BAdd: Bias Mitigation through Bias Addition
Ioannis Sarridis, Christos Koutlis, Symeon Papadopoulos, Christos Diou
TL;DR
BAdd addressing bias in CV data introduces bias-capturing features into the model backbone to decouple learning from protected attributes. By adding the bias representation to the penultimate layer during training and then fine-tuning with only the original features, BAdd yields fairer representations and avoids loss spikes that plague vanilla training. Across seven benchmarks, including single- and multi-attribute biases, BAdd consistently outperforms state-of-the-art methods, achieving notable gains such as +27.5% on FB-Biased-MNIST and +5.5% on CelebA, while remaining architecture-agnostic.

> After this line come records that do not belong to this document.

* ordered Y2Sc0.5Al0.5N3 [C2/m]: AM05 average volume per atom 13.0 Å³ per atom
* Al3BP4 [P-4m2]: LDA calculated lowest direct bandgap 0.753 eV
* LaAl [Pm-3m]: GAM (remark: without LO-TO splitting) highest Γ-point phonon frequency 267 cm-1
* ordered Sr0.5Ca0.5Ag [P4/mmm]: PBEsol wavenumber of the lowest-lying optical phonon at the Brillouin zone centre (negative if imaginary) 66.45 cm-1, 300 K lattice-scattering resistivity in the basal plane 13.86 micro-ohm cm, e-ph resistivity at 300 K (I ∥ c) 13.99 micro-ohm cm, EPC constant λ 0.361, electron mean free path at 300 K 8.777 nm
* alpha-SrSiO3 [C2/c]: r2SCAN average volume per atom 14.9 Å³ per atom [measured: volume = 14.92 Å³/atom (293 K, diffraction)]
* RuLa [P6_3/mmc]: HSE06 Fermi velocity averaged over the Fermi surface 7.800 10⁵ m/s, G_VRH 26.32 GPa, VRH Young's modulus 72.07 GPa, single-crystal elastic constant C11 116.8 GPa, single-crystal elastic constant C12 74.35 GPa, single-crystal elastic constant C13 58.03 GPa
* ordered Ga0.5Al0.5Sb [R3m], at p = 1 GPa: PBEsol average volume per atom 28.3 Å³ per atom
* FeMn2Ti3 [P4/mmm]: r2SCAN (remark: doubtful) net magnetic moment μ 0.35 Bohr magnetons per atom
* Sr3MgO [Pm-3m]: AM05 wavenumber of the lowest-lying optical phonon at the Brillouin zone centre (negative if imaginary) 91.68 cm-1
* Al8YSc3 [P3m1]: PET-OMat-S (machine-learned potential) G_VRH 64.96 GPa, VRH Young's modulus 154.9 GPa, single-crystal elastic constant C11 176.1 GPa, single-crystal elastic constant C12 35.41 GPa, single-crystal elastic constant C13 43.30 GPa, single-crystal elastic constant C33 158.3 GPa
* ordered In0.75Ga0.25P0.75Sb0.25 [R3m], +1.5% uniaxial strain parallel to [1-100]: PBEsol (remark: without LO-TO splitting) highest Γ-point phonon frequency 344 cm-1
* InGe2SbSe5 [P3m1]: rVV10 (remark: without LO-TO splitting) highest Γ-point phonon frequency 212 cm-1
* InPt2Mg [I4/mmm], +1.5% equibiaxial strain in (001): LDA calculated energy gap 0.00 eV
* LuIn3C6N12 [R3]: r2SCAN formation energy -0.29 eV atom⁻¹
* Lu2SrSe4 [Fd-3m]: SOGGA calculated lowest direct bandgap 2.201 eV
* SnCdS3 [R-3]: LDA conduction-band effective mass 0.07 mₑ
* GaAgSe2 [Amm2]: N12 average volume per atom 22.8 Å³ per atom [measured: GaAgSe2 (I-42d): volume = 24.42 Å³/atom (diffraction)]
* Na2GeBrCl3 [Amm2]: PBEsol transverse wave speed c_T in a polycrystalline solid 1.862 km s⁻¹, Debye temperature from elastic constants 208.6 K
* Ta2PtPd [Cmmm]: PET-MAD-S 1.6 (machine-learned potential) (remark: without LO-TO splitting) highest Γ-point phonon frequency 201 cm-1
* MgTaNi2 [P4/mmm]: PBEsol Debye temperature from elastic constants 329.1 K
* V4N2AsSb [P-6m2]: r2SCAN average volume per atom 12.4 Å³ per atom
* ordered Ga0.2Al0.8N [I4/m]: PET-OMat-S+D3(BJ) (machine-learned potential) (remark: without LO-TO splitting) highest Γ-point phonon frequency 696 cm-1
* L12 Ni3Si, +1% uniaxial strain parallel to [110]: GFN1-xTB (tight binding) average volume per atom 12.7 Å³ per atom
* ordered Ta0.5Nb1.5CN [P3m1]: r2SCAN+SOC formation energy -0.82 eV atom⁻¹
* PbCa2Se3 [P-3m1]: PBEsol m_h* (harmonic average over directions) 0.316 mₑ, G_VRH 31.56 GPa, VRH Young's modulus 78.83 GPa, single-crystal elastic constant C11 89.67 GPa, single-crystal elastic constant C12 27.06 GPa
* Hf2Si [I4/mcm], -1% uniaxial strain parallel to [110]: r2SCAN+SOC density of states N(E) averaged over approximately E_F ± 0.2 eV 0.353 states/eV per atom, energy difference ΔE with respect to the unstrained lattice 1.441 meV/atom, uniaxial normal stress (compression negative) -2.490 GPa
* ordered In0.8Ga0.2P0.4Sb0.6 [R3m]: r2SCAN average volume per atom 30.0 Å³ per atom
* ScGe2InSe5 [P3m1]: r2SCAN+rVV10 formation energy -0.77 eV atom⁻¹
* Na3As [Pm-3m]: WC (remark: doubtful: the gap is so narrow that the bands may be inverted) m_h* (harmonic average over directions) 1.275 mₑ
* ordered Zr2Sn0.25Ge0.75 [I4mm]: HSE06 average volume per atom 20.7 Å³ per atom
* B2 AlFe: AM05 net magnetic moment μ 0.35 Bohr magnetons per atom
* InCuSc [F-43m]: HSE06 average volume per atom 20.6 Å³ per atom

Simulation summary

Formula & Symmetry & System & Functional & Remark & Result \\
\hline
C2H2 adsorbed on Al/Ni-terminated NiAl(110) & - & - & detailed balance with unit sticking on r²SCAN+rVV10//rev-vdW-DF2 & the same calculation in rev-vdW-DF2 missed its lab check on binding energies & log10 k_des (s⁻¹) at 200 °C -8.5; log10 k_des (s⁻¹) at 300 °C -4.1; log10 k_des (s⁻¹) at 400 °C -1.0 \\
thermal ALD of CoSi2 on Si-terminated CoSi2(111) from Co(acac)2, then SiH2Cl2 & - & doses: 10 Pa for 2 s then 100 Pa for 10 s, with 5 s purges, acac: acetylacetonate & a mean-field microkinetic model on rev-vdW-DF2 (worse than guessing on published processes) & this model missed its lab check; growth from the precursor alone may be false; the model has no sink for the precursor's carbon, so any that stays limits growth; saturation is unsure, as dense layers rebuild the surface; no growth of CoSi2, with solid SiO2 favoured; that may be false, as this functional puts deposition too far uphill & net growth per cycle (GPC) of Co at 100 °C 0.00 atoms/nm²; net growth per cycle (GPC) of Si at 100 °C 0.00 atoms/nm²; net growth per cycle (GPC) of Co at 300 °C 0.00 atoms/nm²; net growth per cycle (GPC) of Si at 300 °C 0.00 atoms/nm²; net growth per cycle (GPC) of Co at 400 °C 0.018 atoms/nm²; net growth per cycle (GPC) of Si at 400 °C 0.036 atoms/nm² \\
low-density amorphous structure of InGaZnO4 at 5.53 grams per cubic centimetre & - & In atom (bonded to 6 O at 2.08 to 2.35 Å), defect-free, melt-quenched sample 3 & r²SCAN with semicore states & such values missed their lab check, which had only other elements; a learned potential made the glass; the sign means little, as η is near 1 & ¹¹⁵In NMR quadrupolar coupling parameter C_Q -153 MHz \\
amorphous In-Ga-Zn oxide (In:Ga:Zn = 4:2:3) & - & O atom (bonded to 2 In, 1 Ga and 1 Zn; 3.30 Å from the defect) at an O vacancy holding two H (charge +2; as one H on metal and a hydroxyl; the missing O was bonded to 4 In; nearest metals In at 2.1 Å, In at 2.3 Å, In at 2.6 Å, In at 2.6 Å and In at 3.3 Å) & LAK on r²SCAN geometries & such values missed their lab check; a learned potential made the glass & C_Q(¹⁷O) -3.36 MHz \\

This approach offers a practical, scalable path to robust bias mitigation in real-world CV datasets, with the main limitation being the need for protected-attribute labels during training.
Abstract
Computer vision (CV) datasets often exhibit biases that are perpetuated by deep learning models. While recent efforts aim to mitigate these biases and foster fair representations, they fail in complex real-world scenarios. In particular, existing methods excel in controlled experiments involving benchmarks with single-attribute injected biases, but struggle with multi-attribute biases being present in well-established CV datasets. Here, we introduce BAdd, a simple yet effective method that allows for learning fair representations invariant to the attributes introducing bias by incorporating features representing these attributes into the backbone. BAdd is evaluated on seven benchmarks and exhibits competitive performance, surpassing state-of-the-art methods on both single- and multi-attribute benchmarks. Notably, BAdd achieves +27.5% and +5.5% absolute accuracy improvements on the challenging multi-attribute benchmarks, FB-Biased-MNIST and CelebA, respectively.